The day before Yasir Arafat was due to sign the interim agreement at the Oslo II peace talks in September 1995, Israeli negotiators presented him with the infamous “swiss cheese” map of the West Bank as it would be altered by the agreement. “These are cantons!” the Palestinian leader shouted. “You want me to accept cantons! You want to destroy me!” He stormed out of the room.

After a further concession by Israel, Arafat did sign the agreement, but his Palestinian critics pointed again and again to the so-called swiss cheese map, as they excoriated him for capitulating to Israel.
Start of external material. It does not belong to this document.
higher, the worst by 0.8 and 1.2 eV. Once a slower reaction's top fell by 0.5 eV, which made it the fastest. Both searches share their potentials and their rules for sites, so they can miss the same path.", "Outside the rates, energies are electronic ones, extrapolated to no smearing, with no zero-point, thermal or entropy terms and no spin–orbit coupling. They hold for this slab and coverage, and the slab's size wasn't varied for this case.", "The face is one ideal slab, without steps, defects or impurities other than any that its description names, and it carries one such molecule in each cell.", "These are calculated steps on ideal slabs, and no forecast of whether or where a film grows, even where the methods agree. A rule that we built on such steps called 22 of 50 published cases of selective deposition rightly (44%), where always saying “no selectivity” gets 25."], "doubts": ["Some of these results are doubtful; see the notes after them."], "binding": {"value": {"quantity": "adsorption energy, which is negative where it binds. With its sign turned it's the barrier to desorption, if none lies in the way of adsorption", "eV": {"r²SCAN+rVV10": -0.55, "HSE06-D3(BJ)": -0.55, "optB88-vdW": -0.66, "rev-vdW-DF2": -0.47, "ωB97M-V": -0.6, "r²SCAN+rVV10 on a finer k-mesh": -0.55}, "agreement": "The slab's 5 methods with dispersion agree on the sign, and span 0.19 eV, or 35% of r²SCAN+rVV10's value."}, "relaxed_poses_above_the_lowest_in_r²SCAN+rVV10_eV": "0.00, 0.01, 0.09, 0.12 (it reacted), 0.34 (it reacted)", "held_by": "no bond or hydrogen bond, going by distances", "shortest_distances_Å": {"its H to the face's H": 2.24}, "states": {"the surface alone": {"bonded_neighbours_Å": {"H107": "N106 1.04", "H117": "N116 1.01"}, "bader_charges_e": {"H107": 0.47, "H117": 0.36}, "gap_eV": {"r²SCAN+rVV10": 2.89, "HSE06-D3(BJ)": 3.47}, "band_edges_from_the_vacuum_eV": {"r²SCAN+rVV10": {"highest_filled": -5.23, "lowest_empty": -2.34}, "HSE06-D3(BJ)": {"highest_filled": -5.87, "lowest_empty": -2.4}}, "dipole_e_Å": -0.85}, "the free molecule": {"bonded_neighbours_Å": {"C145": "H153 1.09, H151 1.09, H152 1.09, C146 1.53", "H155": "C146 1.09", "H157": "C149 1.09"}, "bader_charges_e": {"C145": 0.06, "H155": 0.01, "H157": 0.01}, "homo_lumo_gap_eV": {"r²SCAN+rVV10": 5.93, "HSE06-D3(BJ)": 6.21}}, "the bound molecule": {"bonded_neighbours_Å": {"H107": "N106 1.04", "H117": "N116 1.01", "C145": "H153 1.09, H152 1.09, H151 1.09, C146 1.53", "H155": "C146 1.10", "H157": "C149 1.10"}, "bader_charges_e": {"H107": 0.47, "H117": 0.36, "C145": 0.06, "H155": 0.02, "H157": 0.03, "sum over the atoms from the gas": -0.01}, "gap_eV": {"r²SCAN+rVV10": 2.89, "HSE06-D3(BJ)": 3.47}, "dipole_e_Å": -0.83}}, "vibrations": {"method": "r²SCAN+rVV10, harmonic, with imaginary wavenumbers written as negative", "moving_atoms": "C6H10", "zero_point_energy_less_the_reactants_eV": 0.02, "wavenumbers_per_cm": [3109, 3108, 3104, 3103, 3030, 3027, 3026, 3026, 3002, 2996, 2316, 1497, 1495, 1484, 1483, 1473, 1469, 1394, 1392, 1342, 1336, 1287, 1283, 1165, 1099, 1095, 1077, 1074, 989, 926, 785, 781, 697, 519, 479, 396, 301, 231, 191, 178, 124, 103, 95, 76, 74, 32, 17, 13]}, "positions_Å": "N106 -0.96 4.76 16.90; H107 -0.91 5.77 17.16; N116 1.60 3.14 16.91; H117 1.84 2.33 17.46; C145 2.75 2.23 20.26; C146 1.22 2.12 20.20; C147 0.56 3.41 20.16; C148 0.04 4.51 20.14; C149 -0.64 5.79 20.16; C150 -2.17 5.65 20.26; H151 3.13 2.79 19.40; H152 3.20 1.23 20.24; H153 3.07 2.74 21.16; H154 0.86 1.57 21.08; H155 0.92 1.52 19.33; H156 -0.27 6.38 21.00; H157 -0.40 6.36 19.25; H158 -2.55 5.05 19.43; H159 -2.64 6.63 20.23; H160 -2.45 5.15 21.19"}, "reactions": [{"sort": "addition of the face's N–H across its C≡C bond", "equation": "N–H* + hexyne → N–(hexyne·H)*", "reacting_bonds": {"where_the_path's_search_began": "at an NH₃ bonded to one Al, with the proton of a neighbour, an NH₂ bonded to one Al", "bonds_to_form": ["H141–C147", "C148–N129"], "bonds_to_break": ["N139–H141"], "pairs_that_the_search_drew_together": ["H131–N139"], "bonds_free_to_break_or_stay": ["N129–H131"]}, "outcome": "One saddle was found on the path. The product has a lower form, which a learned potential found and DFT relaxed, and the way to it wasn't calculated. The reaction energy is that form's.", "doubts": ["Some of these results are doubtful; see the notes after them."], "values": [{"quantity": "barrier, from the bound molecule to the highest saddle", "eV": {"r²SCAN+rVV10": 1.91, "HSE06-D3(BJ)": 2.01, "optB88-vdW": 1.9, "rev-vdW-DF2": 1.83, "ωB97M-V": 2.23, "r²SCAN+rVV10 on a finer k-mesh": 1.92}, "agreement": "The slab's 5 methods with dispersion span 0.40 eV, or 21% of r²SCAN+rVV10's value."}, {"quantity": "energy of the highest saddle, from the reactants apart", "eV": {"r²SCAN+rVV10": 1.37, "HSE06-D3(BJ)": 1.46, "optB88-vdW": 1.24, "rev-vdW-DF2": 1.36, "ωB97M-V": 1.63, "r²SCAN+rVV10 on a finer k-mesh": 1.37}, "agreement": "The slab's 5 methods with dispersion agree on the sign, and span 0.39 eV, or 28% of r²SCAN+rVV10's value."}, {"quantity": "reaction energy with all the products on the surface, from the reactants apart", "eV": {"r²SCAN+rVV10": -0.37, "HSE06-D3(BJ)": -0.44, "optB88-vdW": -0.42, "rev-vdW-DF2": -0.32, "ωB97M-V": -0.33, "r²SCAN+rVV10 on a finer k-mesh": -0.37}, "agreement": "The slab's 5 methods with dispersion agree on the sign, and span 0.12 eV, or 32% of r²SCAN+rVV10's value."}], "states": [{"state": "the path's start", "is": "a minimum", "energy_eV": -0.35, "lengths_Å": {"H141–C147": 4.63, "C148–N129": 3.97, "N139–H141": 1.05, "H131–N139": 1.04, "N129–H131": 3.44}, "bonded_neighbours_Å": {"N129": "H132 1.01, H130 1.01, Al92 1.86", "H131": "N139 1.04", "N139": "H140 1.02, H131 1.04, H141 1.05, Al95 1.94", "H141": "N139 1.05", "C147": "C148 1.21, C146 1.45", "C148": "C147 1.21, C149 1.45"}, "bader_charges_e": {"N129": -1.51, "H131": 0.46, "N139": -1.44, "H141": 0.48, "C147": -0.21, "C148": -0.21, "sum over the atoms from the gas": 0.0}, "gap_eV": {"r²SCAN+rVV10": 2.55, "HSE06-D3(BJ)": 3.12}, "dipole_e_Å": -0.83}, {"state": "the saddle", "is": "a saddle", "energy_eV": 1.37, "lengths_Å": {"H141–C147": 1.68, "C148–N129": 1.99, "N139–H141": 1.1, "H131–N139": 1.04, "N129–H131": 3.99}, "angles_deg": {"N139–H141–C147": 163, "H131–N129–C148": 72}, "imaginary_wavenumber_per_cm": 281, "bonded_neighbours_Å": {"N129": "H130 1.02, H132 1.02, Al92 1.91", "H131": "N139 1.04", "N139": "H140 1.02, H131 1.04, H141 1.10, Al95 1.90", "H141": "N139 1.10", "C147": "C148 1.26, C146 1.49", "C148": "C147 1.26, C149 1.48"}, "bader_charges_e": {"N129": -1.38, "H131": 0.44, "N139": -1.46, "H141": 0.45, "C147": -0.09, "C148": -0.26, "sum over the atoms from the gas": -0.17}, "gap_eV": {"r²SCAN+rVV10": 1.71, "HSE06-D3(BJ)": 2.12}, "dipole_e_Å": -0.92}, {"state": "the path's end", "is": "a minimum", "energy_eV": 0.02, "lengths_Å": {"H141–C147": 1.09, "C148–N129": 1.48, "N139–H141": 1.86, "H131–N139": 1.02, "N129–H131": 4.1}, "bonded_neighbours_Å": {"N129": "H130 1.04, H132 1.06, C148 1.48, Al92 2.05", "H131": "N139 1.02", "N139": "H140 1.01, H131 1.02, Al95 1.81", "H141": "C147 1.09", "C147": "H141 1.09, C148 1.33, C146 1.50", "C148": "C147 1.33, C149 1.51, N129 1.48"},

It was a dramatic illustration of the little-appreciated power of mapmaking.

While the negotiators had spent weeks meticulously working out the text of Oslo II, the map Arafat saw was produced almost as an afterthought. Nobody knows that better than Motro, who was then an Israeli soldier assigned to the talks as a translator. Late one night, her commanding officer took her to a room on an army base with large fluorescent-lit tables and piles of maps. “He handed me some dried-out markers, unfurled a map I had never seen before, and directed me to trace certain lines and shapes. Just make them clearer, he said. No cartographer was present, no graphic designer weighed in on my choices, and, when I was through, no [attorney] reviewed my work. No one knew it mattered.”
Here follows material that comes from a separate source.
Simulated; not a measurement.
{"material": "amorphous Y₀.₆Er₀.₄O₁.₅ on 4H-SiC", "family": "amorphous insulators on GaN and silicon carbide", "design": {"channel": "4H-SiC", "host": "Y", "guest": "Er", "share": 0.4, "nitrogen": 0}, "what": "one periodic stack of partly crystallised Y₀.₆Er₀.₄O₁.₅ and 4H-SiC(0001), with two interfaces", "formula": "Er15Y23C120H24O69Si120", "method": "Quenched from the melt with the learned potential PET-MAD, and partly relaxed in r²SCAN (our DFT code) with the channel's inner planes held. The barriers use this stack's line-up, HSE06 edges for the channel, and dielectric-dependent PBE0 edges for the vibrating glass. The channel is two mirrored halves, whose backs are capped with hydrogen and face each other across a gap.", "check_against_measurements": {"summary": "Barriers for holes were compared with 18 photoemission values from three groups, mostly of simple oxides on GaN. A change of insulator within one group's values was 0.63 eV off, against 1.03 eV for predicting no change, but among the metal oxides alone it was hardly better than predicting no change. Barriers for electrons failed the same check (1.6 eV off, no better than no change), and oxynitrides, the interface's own dipole and the other properties are unchecked.", "properties": {"barrier for holes": {"bar": "missed, with an error in a change of 0.63 eV, where 0.5 was allowed and predicting no change gives 1.03", "least_change_taken_as_resolved": "0.65 eV"}}, "failed": {"barrier for electrons": "an error in a change of 1.63 eV, against a bar of 0.50 and 1.60 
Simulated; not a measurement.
{"material": "HfIr₃ on Ge(110)", "family": "metallic compounds on silicon and germanium", "design": {"semiconductor": "Ge", "face": "(110)", "contact": "HfIr3"}, "name": "HfIr₃ on Ge(110)", "semiconductor": "Ge", "semiconductor_face": "(110)", "contact": "HfIr3", "contact_structure": "relaxed from COD 1522740", "contact_space_group": "Pm-3m", "spin": "none, so any magnetic order is left out", "terminating_element": null, "segregated_element": null, "method": "Periodic cells of alternating semiconductor and contact, each with two interfaces and its own orientation of the contact, which takes the strain. The learned potential PET-MAD chose each cell's endings and arrangement. Our DFT code then relaxed all but the semiconductor's middle in r²SCAN (PAW, 480 eV). A barrier joins r²SCAN's Fermi level to the bulk's HSE06 band edges through the electrostatic potential in that middle, with spin–orbit coupling in the valence edge. It and the interface energy are means of the cell's two interfaces. The interface energy is against the bulk semiconductor and the strained contact, whose strain energy is the learned potential's, at the chemical potentials given, which are in the middle of any range that is left free, and against the pure element for any added atoms. That with no reservoir has each cell at the potentials that favour it least, of those that the two crystals allow. A relaxation has settled once its forces are under 0.12 eV/Å and the next step promises under 0.03 eV, or once they are under 0.35 eV/Å and two steps have gained under 0.03 eV.", "check_against_measurements": {"summary": "This method failed its comparison with measurements on such contacts. Against published barriers of 12 compound contacts on Si and Ge, half of them sputtered nitrides and most with one reading, it was 0.30 eV off (root mean square). The difference between two contacts was 0.36 eV off, which is worse than the 0.26 eV of predicting none, and had the right sign in only 7 of 18 pairs that differ by 0.2 eV or more. Three of the nitrides, including the worst miss, had an amorphous layer at the interface, which the calculation lacks, but it fails without them too. SiGe and interface energies are unchecked. So these values are this method's, and aren't known to be a real contact's.", "properties": {}}, "known_limit": "In the comparison with measurements, six of the seven contacts on Ge whose electron barriers were calculated under 0.35 eV measure 0.49 to 0.60 eV. So a low calculated electron barrier on Ge, or a high one for holes, is probably not a real contact's.", "notes": ["with one cell, the barrier is that of the arrangement found, and another search could give a different one", "every interface is clean and at 0 K; the search lets the outer 3 to 4 Å of each crystal mix, which for a reactive metal can take up most or all of the contact, as that may be only 11 Å thick", "the search is short and can miss the lowest arrangement, and the barriers have no image lowering or band bending", "the k-mesh is shifted to leave out the zone's centre, so states at a band's very edge aren't sampled; a negative barrier means that the Fermi level lies in the band, and its size is rough", "VASP supplied the band edges' small steps from the k-mesh to the true extrema, and the spin–orbit shift"], "electron_barrier_eV": 0.49, "hole_barrier_eV": 0.16, "hse06_band_gap_eV": 0.65, "interface_energy_J_per_m2": 0.12, "interface_energy_with_no_reservoir_J_per_m2": 0.52, "values_are": "means over the cells", "cells_without_a_result": 0, "barrier_standard_error_eV": 0.14, "barrier_standard_error_is": "from the 0.14 eV by which such a contact's cells usually scatter", "chemical_potentials_against_the_elements_eV": {"Ge": 0.0, "Hf": -1.7, "Ir": -0.57}, "cells": [{"contact_face": "(110)", "contact_strains_percent": [1.8, 1.8], "area_angstrom2": 45.6, "formula": "Ge52Hf10Ir26", "electron_barrier_eV": 0.49, "hole_barrier_eV": 0.16, "interface_energy_J_per_m2": 0.12, "k_mesh": [4, 4, 1], "largest_force_eV_per_angstrom": 0.051, "relaxation_settled": true, "thickest_mixed_layer_angstrom": 0.0, "contact_atoms": 36, "contact_atoms_over_3.6_angstrom_from_the_semiconductors": 20, "structure_from_the_learned_potential": {"lattice_angstrom": [[4.013, 5.676, 0.0], [-4.013, 5.676, 0.0], [-2.011, 2.817, 38.216]], "species": ["Hf", "Hf", "Ir", "Ir", "Ir", "Ir", "Ir", "Ir", "Hf", "Hf", "Ir", "Ir", "Ge", "Ge", "Ge", "Ge", "Ge", "Ge", "Ge", "Ge", "Ge", "Ge", "Ge", "Ge", "Ge", "Ge", "Ge", "Ge", "Ge", "Ge", "Ge", "Ge", "Ge", "Ge", "Ge", "Ge", "Ge", "Ge", "Ge", "Ge", "Ge", "Ge", "Ge", "Ge", "Ge", "Ge", "Ge", "Ge", "Ge", "Ge", "Ge", "Ge", "Ge", "Ge", "Ge", "Ge", "Ge", "Ge", "Ge", "Ge", "Ge", "Ge", "Ge", "Ge", "Ir", "Ir", "Hf", "Hf", "Ir", "Ir", "Ir", "Ir", "Ir", "Ir", "Hf", "Hf", "Ir", "Ir", "Ir", "Ir", "Hf", "Hf", "Ir", "Ir", "Ir", "Ir", "Ir", "Ir"], "cartesian_positions_angstrom": [[0.001, 11.252, -17.367], [0.001, 5.577, -17.367], [0.006, 2.732, -17.343], [0.006, 8.407, -17.343], [-2.003, 7.032, -15.979], [2.01, 7.032, -15.979], [2.009, 4.177, -15.963], [-2.004, 4.177, -15.963], [0.002, 8.472, -14.685], [0.002, 2.796, -14.685], [0.001, 11.242, -14.434], [0.001, 5.566, -14.434], [2.008, 6.538, -13.529], [-2.005, 6.538, -13.529], [0.002, 10.034, -12.229], [0.002, 4.358, -12.228], [2.009, 2.847, -12.004], [-2.005, 2.847, -12.004], [0.004, 5.671, -10.091], [4.018, 5.671, -10.091], [-2.002, 7.108, -10.013], [2.012, 7.108, -10.013], [0.001, 4.268, -8.056], [0.001, 9.944, -8.056], [-2.006, 2.845, -8.013], [2.008, 2.845, -8.013], [-2.007, 7.095, -6.02], [2.007, 7.095, -6.02], [-4.013, 5.676, -6.02], [0.0, 5.676, -6.02], [0.0, 9.932, -4.013], [0.0, 4.257, -4.013], [-2.007, 8.514, -4.013], [-2.007, 2.838, -4.013], [-2.007, 7.095, -2.007], [2.007, 7.095, -2.007], [-4.013, 5.676, -2.007], [0.0, 5.676, -2.007], [0.0, 9.932, 0.0], [0.0, 4.257, 0.0], [-2.007, 8.514, 0.0], [-2.007, 2.838, 0.0], [-2.007, 7.095, 2.007], [2.007, 7.095, 2.007], [-4.013, 5.676, 2.007], [0.0, 5.676, 2.007], [0.0, 9.932, 4.013], [0.0, 4.257, 4.013], [-2.007, 8.514, 4.013], [-2.007, 2.838, 4.013], [-2.007, 7.095, 6.02], [2.007, 7.095, 6.02], [-4.013, 5.676, 6.02], [0.0, 5.676, 6.02], [0.0, 9.925, 8.008], [0.0, 4.249, 8.008], [2.007, 8.488, 8.068], [-2.006, 8.488, 8.068], [-0.002, 11.341, 9.995], [-0.002, 5.665, 9.995], [2.004, 7.179, 10.208], [-2.01, 7.179, 10.208], [-0.003, 9.355, 11.514], [-0.003, 3.679, 11.514], [2.003, 8.381, 12.413], [-2.011, 8.381, 12.413], [-2.008, 5.614, 12.666], [2.005, 5.614, 12.666], [-0.002, 6.992, 13.95], [-0.002, 1.317, 13.95], [0.0, 9.85, 13.964], [0.0, 4.174, 13.964], [-2.006, 5.548, 15.326], [2.008, 5.548, 15.326], [-2.01, 8.393, 15.348], [2.003, 8.393, 15.348], [-0.002, 9.806, 16.725], [-0.002, 4.13, 16.725], [-0.001, 6.97, 16.712], [-0.001, 1.294, 16.712], [-2.011, 5.56, 18.099], [2.002, 5.56, 18.099], [-2.005, 8.398, 18.099], [2.008, 8.398, 18.099], [-0.002, 6.967, 19.488], [-0.002, 1.292, 19.488], [-0.001, 4.132, 19.475], [-0.001, 9.808, 19.475]]}, "structure_relaxed_in_r2scan": {"lattice_angstrom": [[4.013, 5.676, 0.0], [-4.013, 5.676, 0.0], [-2.008, 2.826, 38.167]], "species": ["Hf", "Hf", "Ir", "Ir", "Ir", "Ir", "Ir", "Ir", "Hf", "Hf", "Ir", "Ir", "Ge", "Ge", "Ge", "Ge", "Ge", "Ge", "Ge", "Ge", "Ge", "Ge", "Ge", "Ge", "Ge", "Ge", "Ge", "Ge", "Ge", "Ge", "Ge", "Ge", "Ge", "Ge", "Ge", "Ge", "Ge", "Ge", "Ge", "Ge", "Ge", "Ge", "Ge", "Ge", "Ge", "Ge", "Ge", "Ge", "Ge", "Ge", "Ge", "Ge", "Ge", "Ge", "Ge", "Ge", "Ge", "Ge", "Ge", "Ge", "Ge", "Ge", "Ge", "Ge", "Ir", "Ir", "Hf", "Hf", "Ir", "Ir", "Ir", "Ir", "Ir", "Ir", "Hf", "Hf", "Ir", "Ir", "Ir", "Ir", "Hf", "Hf", "Ir", "Ir", "Ir", "Ir", "Ir", "Ir"], "cartesian_positions_angstrom": [[0.001, 11.236, -17.33], [0.001, 5.56, -17.33], [0.001, 2.717, -17.313], [0.001, 8.393, -17.313], [-2.006, 7.026, -15.947], [2.008, 7.026, -15.947], [2.008, 4.176, -15.936], [-2.006, 4.176, -15.936], [0.001, 8.472, -14.66], [0.001, 2.796, -14.66], [0.001, 11.251, -14.44], [0.001, 5.575, -14.44], [2.008, 6.561, -13.521], [-2.006, 6.561, -13.521], [0.0, 10.058, -12.203], [0.0, 4.382, -12.203], [2.007, 2.872, -11.985], [-2.006, 2.872, -11.985], [0.001, 5.679, -10.075], [4.014, 5.679, -10.075], [-2.006, 7.111, -10.002], [2.007, 7.111, -10.002], [0.0, 4.264, -8.049], [0.0, 9.94, -8.049], [-2.006, 2.841, -8.004], [2.007, 2.841, -8.004], [-2.007, 7.095, -6.02], [2.007, 7.095, -6.02], [-4.013, 5.676, -6.02], [0.0, 5.676, -6.02], [0.0, 9.932, -4.013], [0.0, 4.257, -4.013], [-2.007, 8.514, -4.013], [-2.007, 2.838, -4.013], [-2.007, 7.095, -2.007], [2.007, 7.095, -2.007], [-4.013, 5.676, -2.007], [0.0, 5.676, -2.007], [0.0, 9.932, 0.0], [0.0, 4.257, 0.0], [-2.007, 8.514, 0.0], [-2.007, 2.838, 0.0], [-2.007, 7.095, 2.007], [2.007, 7.095, 2.007], [-4.013, 5.676, 2.007], [0.0, 5.676, 2.007], [0.0, 9.932, 4.013], [0.0, 4.257, 4.013], [-2.007, 8.514, 4.013], [-2.007, 2.838, 4.013], [-2.007, 7.095, 6.02], [2.007, 7.095, 6.02], [-4.013, 5.676, 6.02], [0.0, 5.676, 6.02], [-0.0, 9.935, 8.006], [-0.0, 4.259, 8.006], [2.007, 8.502, 8.059], [-2.007, 8.502, 8.059], [-0.0, 11.373, 9.986], [-0.0, 5.698, 9.986], [2.006, 7.209, 10.196], [-2.007, 7.209, 10.196], [-0.0, 9.384, 11.518], [-0.0, 3.709, 11.518], [2.006, 8.399, 12.436], [-2.007, 8.399, 12.436], [-2.007, 5.621, 12.656], [2.006, 5.621, 12.656], [-0.0, 7.0, 13.933], [-0.0, 1.325, 13.933], [-0.0, 9.849, 13.944], [-0.0, 4.173, 13.944], [-2.007, 5.541, 15.31], [2.006, 5.541, 15.31], [-2.007, 8.384, 15.328], [2.006, 8.384, 15.328], [-0.001, 9.798, 16.716], [-0.001, 4.122, 16.716], [-0.0, 6.974, 16.696], [-0.0, 1.298, 16.696], [-2.007, 5.548, 18.083], [2.006, 5.548, 18.083], [-2.007, 8.386, 18.082], [2.006, 8.386, 18.082], [-0.001, 6.975, 19.47], [-0.001, 1.3, 19.469], [-0.0, 4.122, 19.448], [-0.0, 9.797, 19.448]]}}], "notes_on_the_results": {"notes": ["the search could add or remove atoms at the chemical potentials given, as if from a reservoir, and the interface energy includes what that gained; had the two crystals been their only source, with pure elements left over, the same cells would give 0.52 J/m², or less if those elements reacted in turn"]}, "run_times": ["structure search with the learned potential PET-MAD, 4 runs (88 to 196 atoms): 635 to 2,013 s each on 16 vCPUs (AMD EPYC).", "r²SCAN relaxation in our DFT code (88 atoms): 64 s on 16 vCPUs (AMD EPYC).", "r²SCAN single point in our DFT code (88 atoms): 360 s on 16 vCPUs (AMD EPYC)."]}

And so the official map accompanying the agreement that provided for Israel’s first significant withdrawal from the West Bank had dozens of bright yellow blotches for areas under joint Israeli-Palestinian control and eight brown blotches for areas under Palestinian control. The map seemed to suggest that the remaining three-fourths of the West Bank would remain permanently in Israeli hands.

“Maps record facts but, whether by design or by accident, they also project worldviews and function as arguments,” says Motro, who is now a law professor at the University of Richmond and a senior fellow at Empax, a think tank in New York studying the role of graphics in peacemaking. “Every map reflects a set of judgments that influence the viewer’s impression of the underlying data. The choice of colors and labels, the cropping, and the process of selecting what gets included and what gets left out all combine to form a visual gestalt.” The three-fourths of the West Bank left for the time being in Israeli hands by Oslo II, for instance, could have been rendered in a color that linked it to Israel or the Palestinian-controlled areas, or it could have been given its own distinctive color, indicating that its future was still to be determined. “A skilled designer can make peace seem inevitable or impossible, reassuring or terrifying, logical or jumbled.”

After the Oslo “peace process” fell apart in 2001, only one of the proposed peace plans, the Geneva Accord, included maps. When Motro saw them, she says, “my heart sank,” for they were “filled with chartjunk, arbitrary colors and labels, inconsistencies, and omissions,” obscuring “the simple reassuring elegance of the agreement’s proposed solution.”

The lesson isn’t limited to the Middle East. Negotiators around the world, says Motro, must realize that a good map is worth a thousand words.